Hi Adrian
Let me know if I can be of help. I’ve got a few rooms on the drawing board for this summer, but there’s always room for more.
One thing to keep in mind while looking at "The MGA Way" is that I don’t dampen the sound but restore it. When I sound proof it is done with a separate layer that isn’t a part of the inner core of the room. Folks need to be careful when soundproofing because it’s easy to screw up the pitch of the room. I replace many room mess ups that could have been avoided if the listeners’ plan before doing. I do make and sell lots of products after people make their rooms but I always preach to make that room in pitch or tunable right from the start. Obviously I have my plans for sale, or someone can get on retainer with me or have us build the rooms here and ship them, but there are some basic guidelines to good room designing. One of them is, don’t follow any designing that is based on killing the sound. I can not tell you how many folks get ahold of me heart broken that they spent their money on an audiophile room plan and after a year they are just sick that it sounds so bad. I have 20 or 30 of those guys on call constantly almost desperately afraid that they have ruined their hobby.
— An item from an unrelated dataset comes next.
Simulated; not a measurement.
{"series": "A molecule breaks one of a surface atom's bonds (the etchant: HF; the proton's relay: NH₃; the atom's end groups: F₂; the atom's bonds to the solid: 2; the earlier steps: 1 × HF; the kind of bond: one to the solid)", "what_changes": "the surface and its site, and where an atom has unlike bonds the one that breaks", "about": "These values are gathered from the members' own records, and the series may have further members that aren't given here. A pair of members is compared in the methods that have both. The methods disagree on it if two put it in opposite orders, each by more than any stated margin, and it's otherwise too close to tell if one is within that margin. Signs are counted likewise. A percentage is null where the mean size is within the margin. Agreement between methods doesn't show that they're right.", "quantities": [{"quantity": "the barrier from the lowest earlier minimum on the surface to the saddle, in eV", "methods_and_checks": [{"for": ["Ge(111), with one H on each top Ge atom; site 1; (*Ge)₂GeF₂; bond to *Ge (a back bond)", "Si(110), with one H on each top Si atom; site 1; (*Si)(*SiH)SiF₂; bond to *Si (a back bond)", "Si(110), with one H on each top Si atom; site 1; (*Si)(*SiH)SiF₂; bond to *SiH (a chain bond)", "α-cristobalite SiO₂(101) with 4.9 F per nm²; site 1; (*O)₂SiF₂; bond to *O (a back bond)"], "about": "Plane-wave PAW DFT on slabs in VASP 6.6.1, with no zero-point terms. A learned potential proposed the structures, r²SCAN+rVV10 converged them, and any other method is a single point on those. Where 19 saddles from the same search were set against experiments, mostly for small molecules on silicon and metals, r²SCAN+rVV10's energy from the gas was off by 0.38 eV on average (76% of their mean size), and too low in 18. Against seven measured activation energies of eliminations from silanes, halodisilanes and germanes in the gas, r²SCAN+rVV10 with zero-point terms was off by 0.18 eV on average (8%), and missed our mark on the changes between like reactions (0.28 eV off, or about 100% of their mean size). On those molecules ωB97M-V (7%) and CCSD(T) (5%) met our marks. The highest step of one atom's removal didn't predict the measured activation energies of eight whole etches of Si and SiO₂, and missed our mark. Four of those, all by halogens or their atoms, had a stage for which no path to a stable product was found, and the other four were off by 1.0 eV on average (about 80%). These checks, and any counts of repeated searches, are from calculations in our DFT code, another code. The quickest 15 of 28 steps that were searched afresh in both codes had the same outcomes, and their r²SCAN+rVV10 barriers and other energies differed by a mean 0.012 eV (about 1%), and at most 0.04 eV. The other 13 are pending. RPBE has no dispersion term, so can put a state that dispersion binds, as it does a large adsorbed molecule, far too high. The methods' agreement is therefore also counted without it. A value “on a cluster” is a hybrid's on the slab, corrected to the named method on a cluster that is cut from it, and so isn't independent of that hybrid's."}, {"for": ["amorphous Si₃N₄ with 4.3 F and 4.3 NH per nm²; site 1; (*N)₂SiF₂; bond to *N (a back bond)", "amorphous Si₃N₄ with 4.3 NH₂ and 4.3 NH per nm²; site 3; (*N)₂SiF₂; bond to *N (a back bond)", "β-Si₃N₄(0001) with 6.0 OH and 6.0 NH per nm²; site 1; (*N)₂SiF₂; bond to *N (a back bond)"], "about": "Plane-wave PAW DFT on slabs in VASP 6.6.1, with no zero-point terms. A learned potential proposed the structures, r²SCAN+rVV10 converged them, and any other method is a single point on those. Where 19 saddles from the same search were set against experiments, mostly for small molecules on silicon and metals, r²SCAN+rVV10's energy from the gas was off by 0.38 eV on average (76% of their mean size), and too low in 18. Against seven measured activation energies of eliminations from silanes, halodisilanes and germanes in the gas, r²SCAN+rVV10 with zero-point terms was off by 0.18 eV on average (8%), and missed our mark on the changes between like reactions (0.28 eV off, or about 100% of their mean size). On those molecules ωB97M-V (7%) and CCSD(T) (5%) met our marks. The highest step of one atom's removal didn't predict the measured activation energies of eight whole etches of Si and SiO₂, and missed our mark. Four of those, all by halogens or their atoms, had a stage for which no path to a stable product was found, and the other four were off by 1.0 eV on average (about 80%). These checks, and any counts of repeated searches, are from calculations in our DFT code, another code. The quickest 15 of 28 steps that were searched afresh in both codes had the same outcomes, and their r²SCAN+rVV10 barriers and other energies differed by a mean 0.012 eV (about 1%), and at most 0.04 eV. The other 13 are pending. RPBE has no dispersion term, so can put a state that dispersion binds, as it does a large adsorbed molecule, far too high. The methods' agreement is therefore also counted without it."}], "members": [{"member": "Ge(111), with one H on each top Ge atom; site 1; (*Ge)₂GeF₂; bond to *Ge (a back bond)", "r²SCAN+rVV10": 1.45, "HSE06-D3(BJ)": 1.65, "rev-vdW-DF2": 1.48, "RPBE": 1.77, "ωB97M-V on a cluster": 1.54}, {"member": "Si(110), with one H on each top Si atom; site 1; (*Si)(*SiH)SiF₂; bond to *Si (a back bond)", "r²SCAN+rVV10": 0.25, "HSE06-D3(BJ)": 0.13, "rev-vdW-DF2": 0.2, "RPBE": -0.04, "ωB97M-V on a cluster": 0.12}, {"member": "Si(110), with one H on each top Si atom; site 1; (*Si)(*SiH)SiF₂; bond to *SiH (a chain bond)", "r²SCAN+rVV10": 0.82, "CCSD(T) on a cluster": 0.82, "HSE06-D3(BJ)": 0.84, "rev-vdW-DF2": 0.84, "RPBE": 0.97, "ωB97M-V on a cluster": 0.82}, {"member": "amorphous Si₃N₄ with 4.3 F and 4.3 NH per nm²; site 1; (*N)₂SiF₂; bond to *N (a back bond)", "note": "Its own record lists a doubt.", "r²SCAN+rVV10": 0.78, "HSE06-D3(BJ)": 0.87, "rev-vdW-DF2": 0.82, "RPBE": 0.96}, {"member": "amorphous Si₃N₄ with 4.3 NH₂ and 4.3 NH per nm²; site 3;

You usually don’t hear about the bad room designs cause those guys are so tortured that they sunk their money into a bad plan, that they don’t want anything to do with HEA anymore. Without giving away my recipe, let me share with you a major point when designing your room. Your best results are when you are of the frame of mind that your speakers are suppose to couple with the room. The speakers are the room and the room is the speakers. If you build your room to be In-tune with the speakers then the room has the ability to be a natural amplifier of the speakers. Done correctly it puts less stress on the speaker and amplifier combo. And that means the whole system is less stressed which give you a DB up instead of a DB down situation. Another thing that is horribly wrong that many do is staggering studs and double drywall and or quiet rock. If someone is soundproofing always design a double wall setup. Meaning the outer "soundproof" wall is separate and not touching the inner wall. I build my inner rooms to sit inside of the outer room (room inside of a room) design. The inner room is for tuning and the outer room is for keeping the sound from the rest of the house.
I’ll give you an example: we designed two rooms in Nashville for testing and showing the local studios how to make better sounding rooms. One was a typical audiophile room and the other the tunable room. After done playing in the audiophile room you had to spend time trying to find the speaker placement that dialed in a recordings soundstage. The tunable room you didn’t have to toe in the speakers at all to give the stage. The speakers and the room where working together. When giving a demo in these rooms with my speakers I can point the speakers 360 degrees and in the listening chair you can still hear a full soundstage.
The whole concept behind tuning is working with the sound and not against it.
Always keep in mind that there are two main physical functions of sound, one is conduit travel and the other is sound pressure. Your room is going to have sound that is traveling and the room is also going to produce Pressure Zones. These pressure zones work their best when In-tune with each other.